Below are entries; copy exactly the lines from the one with "Simulation summary" through the one with "-1.01 eV atom⁻¹", both included, and leave out the rest.

_Provided records:_
——————————

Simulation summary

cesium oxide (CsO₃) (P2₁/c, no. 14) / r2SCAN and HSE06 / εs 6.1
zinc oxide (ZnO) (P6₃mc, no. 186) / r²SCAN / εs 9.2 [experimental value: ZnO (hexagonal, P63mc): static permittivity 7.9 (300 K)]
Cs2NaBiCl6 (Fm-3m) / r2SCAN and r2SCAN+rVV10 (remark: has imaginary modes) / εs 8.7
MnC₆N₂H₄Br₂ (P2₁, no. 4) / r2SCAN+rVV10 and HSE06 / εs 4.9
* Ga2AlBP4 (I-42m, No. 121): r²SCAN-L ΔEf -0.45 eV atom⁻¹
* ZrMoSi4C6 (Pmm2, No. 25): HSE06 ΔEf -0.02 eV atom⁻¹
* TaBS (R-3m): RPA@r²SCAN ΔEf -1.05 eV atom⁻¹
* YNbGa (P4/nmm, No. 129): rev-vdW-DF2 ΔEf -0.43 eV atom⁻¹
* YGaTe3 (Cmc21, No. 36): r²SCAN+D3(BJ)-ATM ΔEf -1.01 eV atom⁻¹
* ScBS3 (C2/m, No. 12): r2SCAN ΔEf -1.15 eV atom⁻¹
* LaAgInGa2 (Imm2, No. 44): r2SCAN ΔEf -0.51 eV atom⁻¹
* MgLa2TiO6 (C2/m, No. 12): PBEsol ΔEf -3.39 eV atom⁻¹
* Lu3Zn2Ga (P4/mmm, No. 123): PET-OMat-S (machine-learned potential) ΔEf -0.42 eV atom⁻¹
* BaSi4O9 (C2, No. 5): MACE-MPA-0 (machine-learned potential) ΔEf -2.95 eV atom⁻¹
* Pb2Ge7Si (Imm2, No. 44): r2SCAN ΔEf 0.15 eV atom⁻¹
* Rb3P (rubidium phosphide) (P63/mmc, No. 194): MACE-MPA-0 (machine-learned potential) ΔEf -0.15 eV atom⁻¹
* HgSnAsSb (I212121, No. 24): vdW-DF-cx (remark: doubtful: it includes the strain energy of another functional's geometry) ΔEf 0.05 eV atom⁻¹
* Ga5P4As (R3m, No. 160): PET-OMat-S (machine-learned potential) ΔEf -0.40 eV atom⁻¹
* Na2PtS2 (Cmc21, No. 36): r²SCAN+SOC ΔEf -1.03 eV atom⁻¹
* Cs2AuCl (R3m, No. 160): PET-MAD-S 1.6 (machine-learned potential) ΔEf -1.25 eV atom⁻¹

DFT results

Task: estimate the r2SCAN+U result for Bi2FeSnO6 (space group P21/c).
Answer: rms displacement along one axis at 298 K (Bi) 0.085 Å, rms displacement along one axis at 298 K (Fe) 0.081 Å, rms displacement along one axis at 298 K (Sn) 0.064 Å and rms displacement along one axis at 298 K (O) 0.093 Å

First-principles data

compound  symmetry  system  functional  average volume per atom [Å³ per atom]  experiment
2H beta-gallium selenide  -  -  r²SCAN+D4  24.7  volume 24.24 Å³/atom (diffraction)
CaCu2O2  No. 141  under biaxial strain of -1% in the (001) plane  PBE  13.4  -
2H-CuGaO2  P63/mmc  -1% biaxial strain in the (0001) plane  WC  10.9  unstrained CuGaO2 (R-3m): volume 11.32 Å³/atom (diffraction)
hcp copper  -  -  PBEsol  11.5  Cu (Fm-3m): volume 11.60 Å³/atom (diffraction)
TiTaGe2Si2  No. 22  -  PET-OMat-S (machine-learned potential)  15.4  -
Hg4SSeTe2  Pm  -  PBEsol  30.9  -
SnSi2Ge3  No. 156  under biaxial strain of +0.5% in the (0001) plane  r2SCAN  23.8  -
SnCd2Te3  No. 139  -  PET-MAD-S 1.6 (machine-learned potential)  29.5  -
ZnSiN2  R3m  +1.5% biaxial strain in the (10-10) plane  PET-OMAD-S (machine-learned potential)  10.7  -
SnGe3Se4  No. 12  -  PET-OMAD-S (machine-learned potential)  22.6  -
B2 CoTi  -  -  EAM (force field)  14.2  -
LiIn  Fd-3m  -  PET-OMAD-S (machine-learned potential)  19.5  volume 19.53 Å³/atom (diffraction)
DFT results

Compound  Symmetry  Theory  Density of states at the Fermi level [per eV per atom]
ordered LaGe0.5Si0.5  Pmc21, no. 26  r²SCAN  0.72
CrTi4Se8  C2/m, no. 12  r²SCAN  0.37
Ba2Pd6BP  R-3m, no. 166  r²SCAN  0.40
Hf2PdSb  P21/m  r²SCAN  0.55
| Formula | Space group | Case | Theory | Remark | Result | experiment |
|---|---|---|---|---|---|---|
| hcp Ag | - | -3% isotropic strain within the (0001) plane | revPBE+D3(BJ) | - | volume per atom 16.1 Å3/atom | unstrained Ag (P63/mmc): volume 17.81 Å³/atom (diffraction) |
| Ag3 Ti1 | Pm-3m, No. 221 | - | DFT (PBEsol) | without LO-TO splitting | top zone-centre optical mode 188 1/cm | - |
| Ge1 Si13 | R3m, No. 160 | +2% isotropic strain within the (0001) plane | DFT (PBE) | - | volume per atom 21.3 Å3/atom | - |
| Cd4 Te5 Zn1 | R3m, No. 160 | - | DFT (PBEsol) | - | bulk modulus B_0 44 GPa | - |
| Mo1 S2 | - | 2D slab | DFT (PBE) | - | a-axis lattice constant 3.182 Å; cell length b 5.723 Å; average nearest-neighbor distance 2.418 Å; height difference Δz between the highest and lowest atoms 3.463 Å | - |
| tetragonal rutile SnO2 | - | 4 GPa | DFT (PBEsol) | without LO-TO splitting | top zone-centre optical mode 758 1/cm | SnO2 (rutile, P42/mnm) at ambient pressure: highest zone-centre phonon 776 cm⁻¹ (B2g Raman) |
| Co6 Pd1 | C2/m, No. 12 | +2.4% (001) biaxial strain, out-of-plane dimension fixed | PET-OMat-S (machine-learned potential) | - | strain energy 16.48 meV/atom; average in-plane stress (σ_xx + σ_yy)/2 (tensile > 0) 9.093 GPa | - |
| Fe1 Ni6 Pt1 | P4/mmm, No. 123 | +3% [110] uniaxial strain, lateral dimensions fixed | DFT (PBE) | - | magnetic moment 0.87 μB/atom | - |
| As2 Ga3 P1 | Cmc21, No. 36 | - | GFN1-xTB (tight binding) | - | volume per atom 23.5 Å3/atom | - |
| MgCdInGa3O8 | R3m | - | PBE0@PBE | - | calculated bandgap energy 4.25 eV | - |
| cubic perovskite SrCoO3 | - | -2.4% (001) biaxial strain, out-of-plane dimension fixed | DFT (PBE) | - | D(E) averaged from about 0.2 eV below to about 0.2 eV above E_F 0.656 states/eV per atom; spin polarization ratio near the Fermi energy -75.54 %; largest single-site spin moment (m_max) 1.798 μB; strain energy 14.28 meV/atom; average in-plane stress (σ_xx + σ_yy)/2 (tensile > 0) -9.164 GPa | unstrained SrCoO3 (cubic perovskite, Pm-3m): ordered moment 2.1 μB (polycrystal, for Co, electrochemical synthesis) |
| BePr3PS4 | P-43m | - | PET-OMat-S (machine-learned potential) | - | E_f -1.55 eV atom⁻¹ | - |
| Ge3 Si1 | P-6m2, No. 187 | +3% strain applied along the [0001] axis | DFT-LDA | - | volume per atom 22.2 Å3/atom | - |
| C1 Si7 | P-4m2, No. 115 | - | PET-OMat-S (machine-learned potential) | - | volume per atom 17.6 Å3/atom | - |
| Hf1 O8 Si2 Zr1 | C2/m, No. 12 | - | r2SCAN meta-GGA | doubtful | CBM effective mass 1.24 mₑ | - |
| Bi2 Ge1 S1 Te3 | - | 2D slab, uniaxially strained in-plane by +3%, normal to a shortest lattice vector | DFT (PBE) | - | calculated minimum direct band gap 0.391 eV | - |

——————————

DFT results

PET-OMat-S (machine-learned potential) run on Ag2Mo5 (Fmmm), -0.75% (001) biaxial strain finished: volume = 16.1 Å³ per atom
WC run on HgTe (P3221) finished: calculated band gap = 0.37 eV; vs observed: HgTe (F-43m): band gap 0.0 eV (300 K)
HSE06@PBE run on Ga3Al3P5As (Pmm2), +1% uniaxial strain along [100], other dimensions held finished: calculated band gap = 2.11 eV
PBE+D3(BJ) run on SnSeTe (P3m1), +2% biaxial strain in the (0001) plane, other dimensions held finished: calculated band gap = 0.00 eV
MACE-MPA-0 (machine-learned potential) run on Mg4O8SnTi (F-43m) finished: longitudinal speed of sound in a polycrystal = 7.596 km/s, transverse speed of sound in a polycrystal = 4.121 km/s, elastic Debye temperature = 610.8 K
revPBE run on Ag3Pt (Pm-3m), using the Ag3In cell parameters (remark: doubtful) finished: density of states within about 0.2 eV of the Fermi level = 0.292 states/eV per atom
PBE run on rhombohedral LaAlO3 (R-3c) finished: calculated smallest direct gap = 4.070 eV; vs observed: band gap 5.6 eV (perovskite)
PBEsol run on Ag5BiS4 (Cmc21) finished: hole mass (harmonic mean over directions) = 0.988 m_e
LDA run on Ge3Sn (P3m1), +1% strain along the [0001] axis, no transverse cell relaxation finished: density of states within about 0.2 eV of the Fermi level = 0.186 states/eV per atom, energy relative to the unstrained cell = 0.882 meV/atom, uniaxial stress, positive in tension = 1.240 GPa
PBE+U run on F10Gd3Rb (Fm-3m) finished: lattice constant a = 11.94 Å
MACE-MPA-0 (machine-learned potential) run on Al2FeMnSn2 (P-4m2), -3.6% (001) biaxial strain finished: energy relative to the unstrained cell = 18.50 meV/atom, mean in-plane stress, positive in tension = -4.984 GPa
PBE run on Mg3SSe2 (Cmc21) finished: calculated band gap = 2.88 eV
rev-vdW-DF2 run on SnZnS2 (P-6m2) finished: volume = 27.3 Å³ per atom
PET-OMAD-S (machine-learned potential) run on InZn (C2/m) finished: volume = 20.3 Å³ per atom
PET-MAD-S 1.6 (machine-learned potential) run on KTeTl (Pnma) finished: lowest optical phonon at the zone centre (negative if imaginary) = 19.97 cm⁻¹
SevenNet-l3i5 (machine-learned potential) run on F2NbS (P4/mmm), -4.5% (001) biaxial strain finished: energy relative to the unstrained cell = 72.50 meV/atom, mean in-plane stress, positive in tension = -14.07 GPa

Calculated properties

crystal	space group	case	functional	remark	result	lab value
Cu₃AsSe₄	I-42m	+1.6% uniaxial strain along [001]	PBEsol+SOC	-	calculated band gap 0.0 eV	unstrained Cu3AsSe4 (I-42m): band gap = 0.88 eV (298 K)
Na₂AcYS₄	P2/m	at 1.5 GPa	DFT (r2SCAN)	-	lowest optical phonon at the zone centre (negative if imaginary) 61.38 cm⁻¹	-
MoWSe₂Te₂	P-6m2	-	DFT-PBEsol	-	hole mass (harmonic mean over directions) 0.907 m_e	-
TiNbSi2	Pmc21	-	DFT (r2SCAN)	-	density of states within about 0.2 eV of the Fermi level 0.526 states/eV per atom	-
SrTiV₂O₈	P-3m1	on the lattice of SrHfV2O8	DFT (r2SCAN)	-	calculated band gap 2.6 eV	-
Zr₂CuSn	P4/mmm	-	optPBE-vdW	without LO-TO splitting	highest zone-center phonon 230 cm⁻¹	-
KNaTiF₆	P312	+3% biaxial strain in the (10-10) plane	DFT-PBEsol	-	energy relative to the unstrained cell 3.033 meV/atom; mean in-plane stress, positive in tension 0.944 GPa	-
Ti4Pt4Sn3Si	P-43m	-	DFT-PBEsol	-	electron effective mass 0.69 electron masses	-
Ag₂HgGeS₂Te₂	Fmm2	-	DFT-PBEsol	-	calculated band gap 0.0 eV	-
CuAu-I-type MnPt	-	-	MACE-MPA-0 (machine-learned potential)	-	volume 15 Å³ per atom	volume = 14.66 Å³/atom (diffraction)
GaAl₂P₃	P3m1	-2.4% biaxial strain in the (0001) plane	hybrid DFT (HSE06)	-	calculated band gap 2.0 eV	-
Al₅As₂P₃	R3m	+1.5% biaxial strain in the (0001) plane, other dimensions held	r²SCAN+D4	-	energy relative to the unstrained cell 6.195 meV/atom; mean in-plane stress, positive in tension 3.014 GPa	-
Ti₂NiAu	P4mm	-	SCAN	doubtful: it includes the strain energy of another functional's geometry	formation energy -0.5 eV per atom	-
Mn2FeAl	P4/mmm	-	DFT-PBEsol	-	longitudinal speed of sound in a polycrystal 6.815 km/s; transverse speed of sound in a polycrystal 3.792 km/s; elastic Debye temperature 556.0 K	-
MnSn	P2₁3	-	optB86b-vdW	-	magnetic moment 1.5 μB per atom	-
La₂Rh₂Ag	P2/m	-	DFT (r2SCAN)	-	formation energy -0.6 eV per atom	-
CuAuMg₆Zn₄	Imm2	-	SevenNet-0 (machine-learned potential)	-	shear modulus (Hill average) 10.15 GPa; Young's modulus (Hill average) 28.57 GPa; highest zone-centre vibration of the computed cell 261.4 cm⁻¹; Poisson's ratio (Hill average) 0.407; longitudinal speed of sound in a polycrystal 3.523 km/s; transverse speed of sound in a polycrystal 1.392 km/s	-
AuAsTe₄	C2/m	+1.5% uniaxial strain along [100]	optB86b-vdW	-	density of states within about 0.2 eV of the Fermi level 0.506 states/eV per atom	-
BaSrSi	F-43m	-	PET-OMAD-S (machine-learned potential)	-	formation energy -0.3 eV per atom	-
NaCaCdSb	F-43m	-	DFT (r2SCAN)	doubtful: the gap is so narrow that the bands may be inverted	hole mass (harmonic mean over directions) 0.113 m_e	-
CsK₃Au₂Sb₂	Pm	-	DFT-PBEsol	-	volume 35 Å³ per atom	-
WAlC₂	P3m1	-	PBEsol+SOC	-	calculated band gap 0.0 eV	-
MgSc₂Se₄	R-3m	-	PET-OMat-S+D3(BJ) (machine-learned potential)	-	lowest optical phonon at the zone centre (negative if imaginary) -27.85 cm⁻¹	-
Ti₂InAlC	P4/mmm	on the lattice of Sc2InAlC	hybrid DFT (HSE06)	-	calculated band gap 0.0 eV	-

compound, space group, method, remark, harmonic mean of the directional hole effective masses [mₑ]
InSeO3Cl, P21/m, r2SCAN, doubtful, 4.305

——————————

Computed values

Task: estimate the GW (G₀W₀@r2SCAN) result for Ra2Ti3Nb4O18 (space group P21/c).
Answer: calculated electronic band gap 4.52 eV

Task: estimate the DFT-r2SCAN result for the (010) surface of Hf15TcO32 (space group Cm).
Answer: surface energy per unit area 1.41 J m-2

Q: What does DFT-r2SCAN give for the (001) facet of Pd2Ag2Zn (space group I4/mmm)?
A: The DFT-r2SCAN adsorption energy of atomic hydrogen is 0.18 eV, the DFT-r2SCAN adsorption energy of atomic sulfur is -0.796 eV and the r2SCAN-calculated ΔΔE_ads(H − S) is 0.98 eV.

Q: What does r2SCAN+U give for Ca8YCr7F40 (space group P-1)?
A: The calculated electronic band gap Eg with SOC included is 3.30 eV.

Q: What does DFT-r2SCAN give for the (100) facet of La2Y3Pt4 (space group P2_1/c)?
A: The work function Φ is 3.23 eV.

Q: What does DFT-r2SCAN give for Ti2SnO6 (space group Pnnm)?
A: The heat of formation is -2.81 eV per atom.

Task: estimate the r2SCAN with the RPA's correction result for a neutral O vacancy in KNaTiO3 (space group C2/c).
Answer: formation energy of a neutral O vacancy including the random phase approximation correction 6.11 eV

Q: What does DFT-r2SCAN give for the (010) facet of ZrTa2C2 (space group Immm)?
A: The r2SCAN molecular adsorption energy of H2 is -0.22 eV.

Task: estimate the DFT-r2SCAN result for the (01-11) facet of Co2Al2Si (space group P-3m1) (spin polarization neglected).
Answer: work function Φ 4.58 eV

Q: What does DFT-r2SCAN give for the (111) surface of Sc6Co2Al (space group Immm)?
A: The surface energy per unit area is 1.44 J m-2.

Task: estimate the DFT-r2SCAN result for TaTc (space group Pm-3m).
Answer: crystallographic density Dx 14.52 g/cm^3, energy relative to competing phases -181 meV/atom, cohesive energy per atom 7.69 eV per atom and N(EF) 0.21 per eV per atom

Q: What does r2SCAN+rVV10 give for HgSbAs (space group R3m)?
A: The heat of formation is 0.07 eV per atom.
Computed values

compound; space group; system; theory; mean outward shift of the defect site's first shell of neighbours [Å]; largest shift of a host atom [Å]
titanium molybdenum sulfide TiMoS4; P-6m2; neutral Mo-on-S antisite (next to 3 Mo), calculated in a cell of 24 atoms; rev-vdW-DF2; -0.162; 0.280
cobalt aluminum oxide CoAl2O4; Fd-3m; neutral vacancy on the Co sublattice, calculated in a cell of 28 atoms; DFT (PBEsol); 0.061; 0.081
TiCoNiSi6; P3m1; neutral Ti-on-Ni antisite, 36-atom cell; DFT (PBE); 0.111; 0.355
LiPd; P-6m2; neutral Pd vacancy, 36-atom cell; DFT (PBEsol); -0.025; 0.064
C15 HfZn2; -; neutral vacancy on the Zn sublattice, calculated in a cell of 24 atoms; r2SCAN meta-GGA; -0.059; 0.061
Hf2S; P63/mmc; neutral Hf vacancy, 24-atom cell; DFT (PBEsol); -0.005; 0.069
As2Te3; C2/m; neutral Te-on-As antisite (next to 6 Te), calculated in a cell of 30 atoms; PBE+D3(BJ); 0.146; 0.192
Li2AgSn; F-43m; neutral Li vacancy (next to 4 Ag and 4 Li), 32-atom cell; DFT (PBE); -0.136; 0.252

——————————

_Result of this task:_
Simulation summary

cesium oxide (CsO₃) (P2₁/c, no. 14) / r2SCAN and HSE06 / εs 6.1
zinc oxide (ZnO) (P6₃mc, no. 186) / r²SCAN / εs 9.2 [experimental value: ZnO (hexagonal, P63mc): static permittivity 7.9 (300 K)]
Cs2NaBiCl6 (Fm-3m) / r2SCAN and r2SCAN+rVV10 (remark: has imaginary modes) / εs 8.7
MnC₆N₂H₄Br₂ (P2₁, no. 4) / r2SCAN+rVV10 and HSE06 / εs 4.9
* Ga2AlBP4 (I-42m, No. 121): r²SCAN-L ΔEf -0.45 eV atom⁻¹
* ZrMoSi4C6 (Pmm2, No. 25): HSE06 ΔEf -0.02 eV atom⁻¹
* TaBS (R-3m): RPA@r²SCAN ΔEf -1.05 eV atom⁻¹
* YNbGa (P4/nmm, No. 129): rev-vdW-DF2 ΔEf -0.43 eV atom⁻¹
* YGaTe3 (Cmc21, No. 36): r²SCAN+D3(BJ)-ATM ΔEf -1.01 eV atom⁻¹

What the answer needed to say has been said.